How it works: ZeroHSI takes a pre-built 3D scene that includes a 3D human mesh and 3D object. It uses a rendered image of the scene to generate a video. Then it uses the video to help compute the motions of a human figure and object within the scene.
- The authors fed ZeroHSI a 3D scene complete with 3D human mesh and 3D object. ZeroHSI rendered an image of the scene, viewed from a default camera pose, using Gaussian splatting.
- ZeroHSI fed the rendered image, along with a prompt that described a human interacting with an object in the scene (“the person is playing guitar while sitting on the sofa”), to Kling, an image-to-video generator. Kling produced a video clip.
- For each generated video frame, ZeroHSI rendered a new image of the 3D scene and minimized a loss function with four terms. It used the loss function to calculate how to change the poses of the 3D human, 3D object, and camera in the 3D scene to match their poses in the video frame. For example, one loss term minimized pixel-level differences between the image and video frame. Another minimized the difference between the object’s center in the image and in a segmentation mask of the video frame produced by SAM 2.

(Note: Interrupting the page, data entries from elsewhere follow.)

{"formula": "Ba2Ge3As8", "sg": "I-42d", "case": "at 300 K", "xc": "ML-r2SCAN+rVV10", "isotopically pure lattice thermal conductivity [W/(m K)]": 0.96}
{"formula": "monoclinic YS₂", "sg": "P2₁/c", "case": "calculated at 300 K", "xc": "ML-r²SCAN", "isotopically pure lattice thermal conductivity [W/(m K)]": 2.82}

Machine-learning estimates (not simulated directly)

ML-r2SCAN+rVV10 with HSE06 band edges predicts that the AlNbO4(20-1)/Ge(111) interface has a valence offset (film less substrate) of -2.97 eV.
Machine-learning estimates for real and hypothetical materials (not calculations):

ML-r²SCAN gives the neutral Co vacancy (VCo) in Al5Co6Si (space group Cmmm, orthorhombic) (Co-rich chemical potentials) a formation enthalpy of 1.1 eV.
ML-HSE predicts that the Cd vacancy (VCd) in BeCd2O3 (space group Pmc2_1, orthorhombic) (remark: further charges may be stable) has a (1-/0) thermodynamic transition level above the valence band edge of 1.0 eV.
ML-r²SCAN predicts that Rh3Ga on amorphous ZrO2 (remark: a learned potential made the glass) has an unrelaxed work of separation of 1.5 J m-2.
ML-r²SCAN gives Tl2SbCl6 (space group I41/amd) an ion-clamped dielectric constant (r²SCAN) of 4.5.
ML-r²SCAN predicts that Ga in Co at 850 K has a ΔG_seg (bulk → GB) of -0.2 eV.
ML-RPBE gives a (1 3 1) slab of Mg3LaBa (space group Cmcm, orthorhombic) a ΔE_H (RPBE) of -0.6 eV.
ML-r²SCAN predicts that the (211) surface of Ag3Sn2 (space group Pbcm) has a γ_surf of 0.6 J m-2.
ML-r²SCAN predicts that ZnAu5Y6 (space group Cmmm, orthorhombic) has a resistivity ρ at 300 K of 41 uOhm cm.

ML-r2SCAN gives the (10$\bar{1}$0) surface plane of Er$_{2}$O$_{2}$(SnN$_{2}$) (P$\bar{3}$m1, trigonal) an occupied surface-state level above the bulk VBM of 0.463 eV.
ML-r2SCAN predicts that the (100) surface plane of Hg$_{5}$Zn$_{7}$S$_{12}$ (I$\bar{4}$, tetragonal) has an occupied surface-state level above the bulk VBM of 0.221 eV.
ML-r2SCAN gives the (010) surface plane of KAuTe$_{5}$ (Ibam, orthorhombic) an occupied surface-state level above the bulk VBM of 0.115 eV.
ML-r2SCAN gives the (110) surface plane of Ba$_{2}$SnF$_{8}$ (C2/m, monoclinic) an occupied surface-state level above the bulk VBM of 0.301 eV.
ML-r2SCAN gives the (110) surface of LiPdAlSe4 (Imma) an occupied surface-state level above the bulk VBM of 0.194 eV.
ML-r2SCAN gives the (102) surface plane of ErMgAsO (P4/nmm, tetragonal) an occupied surface-state level above the bulk VBM of 0.492 eV.
ML-r2SCAN predicts that the (11$\bar{2}$) surface plane of BaRuF$_{5}$ (C2/c, monoclinic) has an occupied surface-state level above the bulk VBM of 0.308 eV.
ML-r2SCAN gives the (010) surface plane of La$_{2}$AlN$_{3}$ (C2/c, monoclinic) an occupied surface-state level above the bulk VBM of 0.164 eV.
ML-r2SCAN+U gives the (100) surface plane of orthorhombic perovskite NaCoF$_{3}$ an occupied surface-state level above the bulk VBM of 0.296 eV.
ML-r2SCAN+U gives the (0001) surface plane of Mn$_{4}$B$_{2}$Cr$_{6}$O$_{25}$ (P$\bar{3}$, trigonal) an occupied surface-state level above the bulk VBM of 0.213 eV.
ML-r2SCAN+rVV10 predicts that the (10$\bar{1}$1) surface plane of Ba$_{3}$GdInS$_{6}$ (R$\bar{3}$c, rhombohedral) has an occupied surface-state level above the bulk VBM of 0.81 eV.
ML-r2SCAN+U predicts that the (10$\bar{1}$4) surface plane of ScCrO$_{3}$ (R$\bar{3}$c, rhombohedral) has an occupied surface-state level above the bulk VBM of 0.330 eV.
ML-r2SCAN gives the (111) surface of PbGe(PO4)2 (C2/c) an occupied surface-state level above the bulk VBM of 0.81 eV.
ML-r2SCAN predicts that the (101) surface of Ac2ZrO5 (Pnma) has an occupied surface-state level above the bulk VBM of 0.347 eV.
ML-r2SCAN+U gives the (110) surface plane of trirutile CoSb$_{2}$O$_{6}$ an occupied surface-state level above the bulk VBM of 0.79 eV.
ML-r2SCAN predicts that the (310) surface of PbZr3O8 (I-42m) has an occupied surface-state level above the bulk VBM of 0.385 eV.
ML-r2SCAN predicts that the (01-12) surface of Ba2CrRuO6 (R-3m) has an occupied surface-state level above the bulk VBM of 0.232 eV.
ML-r2SCAN gives the (113) surface plane of BaAgScSeS$_{2}$ (Cmcm, orthorhombic) an occupied surface-state level above the bulk VBM of 0.199 eV.
ML-r2SCAN predicts that the (110) surface plane of SmAgTe$_{2}$ (P2$_{1}$/c, monoclinic) has an occupied surface-state level above the bulk VBM of 0.176 eV.
ML-r2SCAN gives the (0001) surface plane of BaAg$_{2}$NiV$_{2}$O$_{8}$ (P$\bar{3}$, trigonal) an occupied surface-state level above the bulk VBM of 0.146 eV.
ML-r2SCAN+rVV10 gives the (012) surface of Mg(N3)2·6H2O (Fmmm) an occupied surface-state level above the bulk VBM of 0.350 eV.
ML-r2SCAN gives the (100) surface plane of SO$_{3}$ (P2$_{1}$2$_{1}$2$_{1}$, orthorhombic) an occupied surface-state level above the bulk VBM of 0.56 eV.
ML-r2SCAN predicts that the (10$\bar{1}$4) surface plane of Ni$_{3}$GeO$_{8}$ (R$\bar{3}$m, rhombohedral) has an occupied surface-state level above the bulk VBM of 0.57 eV.
ML-r2SCAN predicts that the (001) surface of C9H6N2O3 (P21/c) has an occupied surface-state level above the bulk VBM of 0.157 eV.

- The system sometimes produced errors. For instance, one of the human figure’s hands might fail to touch the object, or the object penetrated the human figure’s body. To remedy this, for each video frame, the authors refined the poses in a separate phase that involved three loss terms. For instance, one term minimized the distance between surfaces of a hand and the object to prevent penetration or distance between them.
Results: The authors evaluated ZeroHSI using a proprietary dataset of 12 3D scenes that included a human figure and an object and between one and three text prompts that described interactions between the human and object and/or scene. In 100 evaluations, ZeroHSI outperformed LINGO, a diffusion model trained on matched 3D scene, 3D object, and human motion-capture data that had achieved the previous state of the art.
- ZeroHSI achieved 24.01 average CLIP Score, which measures how well text descriptions match images (higher is better), while LINGO achieved a 22.99 average CLIP Score. ZeroHSI achieved 0.033 average object penetration depth, a measure of plausibility in physical interactions (lower is better), while LINGO achieved 0.242 average object penetration depth.
- 400 participants judged whether they preferred ZeroHSI or LINGO with respect to realism and how well their output aligned with the prompt. 86.9 percent preferred ZeroHSI for realism, and 89.1 percent preferred ZeroHSI for how well its output matched the prompt.
Why it matters: Learning from motion-capture data is problematic in a couple of ways: (i) it’s expensive to produce, (ii) so little of it is available, which limits how much a learning algorithm can generalize from it. Video data, on the other hand, is available in endless variety, enabling video generation models to generalize across a wide variety of scenes, objects, and motions. ZeroHSI takes advantage of generated video to guide a 3D animation cheaply and effectively.
We’re thinking: There’s a lot of progress to be made in AI simply by finding clever ways to use synthetic data.